*WHAT IS BEING ASKED*. Go to the line in the entries below that holds "modulus 54 GPa |" and repeat exactly from there through the line that holds "11.0 A^3/atom |", inclusive.

LISTED ENTRIES Start Marker

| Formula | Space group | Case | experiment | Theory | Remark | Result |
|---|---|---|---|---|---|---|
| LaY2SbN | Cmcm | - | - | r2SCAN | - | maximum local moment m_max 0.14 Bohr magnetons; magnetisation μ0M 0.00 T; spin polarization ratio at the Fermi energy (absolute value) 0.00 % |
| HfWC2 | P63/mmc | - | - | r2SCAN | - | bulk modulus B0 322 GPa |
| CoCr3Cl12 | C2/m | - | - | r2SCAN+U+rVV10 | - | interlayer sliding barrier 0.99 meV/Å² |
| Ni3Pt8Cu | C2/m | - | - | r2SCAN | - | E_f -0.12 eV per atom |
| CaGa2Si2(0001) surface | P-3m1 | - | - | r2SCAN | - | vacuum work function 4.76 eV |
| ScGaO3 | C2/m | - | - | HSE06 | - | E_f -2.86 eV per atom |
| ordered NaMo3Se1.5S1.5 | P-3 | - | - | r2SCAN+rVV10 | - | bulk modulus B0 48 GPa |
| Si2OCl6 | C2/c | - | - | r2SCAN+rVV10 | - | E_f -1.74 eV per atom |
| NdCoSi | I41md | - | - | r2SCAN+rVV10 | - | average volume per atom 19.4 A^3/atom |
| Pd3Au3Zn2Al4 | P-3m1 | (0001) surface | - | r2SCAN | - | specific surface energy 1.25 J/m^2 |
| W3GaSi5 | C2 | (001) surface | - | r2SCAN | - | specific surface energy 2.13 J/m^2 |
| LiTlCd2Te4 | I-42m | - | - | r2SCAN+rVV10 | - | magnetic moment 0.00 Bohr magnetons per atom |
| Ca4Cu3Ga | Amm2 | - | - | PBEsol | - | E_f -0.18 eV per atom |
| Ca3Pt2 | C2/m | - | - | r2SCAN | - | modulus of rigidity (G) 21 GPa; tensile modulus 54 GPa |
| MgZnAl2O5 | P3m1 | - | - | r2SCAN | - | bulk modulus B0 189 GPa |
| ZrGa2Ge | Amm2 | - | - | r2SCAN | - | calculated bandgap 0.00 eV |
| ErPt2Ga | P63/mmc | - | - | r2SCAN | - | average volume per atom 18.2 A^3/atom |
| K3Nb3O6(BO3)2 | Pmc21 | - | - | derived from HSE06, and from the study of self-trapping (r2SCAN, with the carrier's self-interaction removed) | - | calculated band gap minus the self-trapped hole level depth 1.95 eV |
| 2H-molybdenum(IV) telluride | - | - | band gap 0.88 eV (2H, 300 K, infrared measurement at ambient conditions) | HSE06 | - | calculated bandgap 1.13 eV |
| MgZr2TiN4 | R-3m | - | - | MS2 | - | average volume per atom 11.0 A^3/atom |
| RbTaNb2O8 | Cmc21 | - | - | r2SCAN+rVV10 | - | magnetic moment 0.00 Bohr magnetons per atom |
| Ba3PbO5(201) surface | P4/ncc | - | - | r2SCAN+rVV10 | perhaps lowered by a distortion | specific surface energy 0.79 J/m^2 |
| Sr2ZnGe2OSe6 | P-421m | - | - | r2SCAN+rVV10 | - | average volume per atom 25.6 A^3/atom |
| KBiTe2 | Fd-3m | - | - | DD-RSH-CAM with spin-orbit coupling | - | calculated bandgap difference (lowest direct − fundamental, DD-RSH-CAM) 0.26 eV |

LISTED ENTRIES End Marker

*WRITTEN ANSWER*.
| Ca3Pt2 | C2/m | - | - | r2SCAN | - | modulus of rigidity (G) 21 GPa; tensile modulus 54 GPa |
| MgZnAl2O5 | P3m1 | - | - | r2SCAN | - | bulk modulus B0 189 GPa |
| ZrGa2Ge | Amm2 | - | - | r2SCAN | - | calculated bandgap 0.00 eV |
| ErPt2Ga | P63/mmc | - | - | r2SCAN | - | average volume per atom 18.2 A^3/atom |
| K3Nb3O6(BO3)2 | Pmc21 | - | - | derived from HSE06, and from the study of self-trapping (r2SCAN, with the carrier's self-interaction removed) | - | calculated band gap minus the self-trapped hole level depth 1.95 eV |
| 2H-molybdenum(IV) telluride | - | - | band gap 0.88 eV (2H, 300 K, infrared measurement at ambient conditions) | HSE06 | - | calculated bandgap 1.13 eV |
| MgZr2TiN4 | R-3m | - | - | MS2 | - | average volume per atom 11.0 A^3/atom |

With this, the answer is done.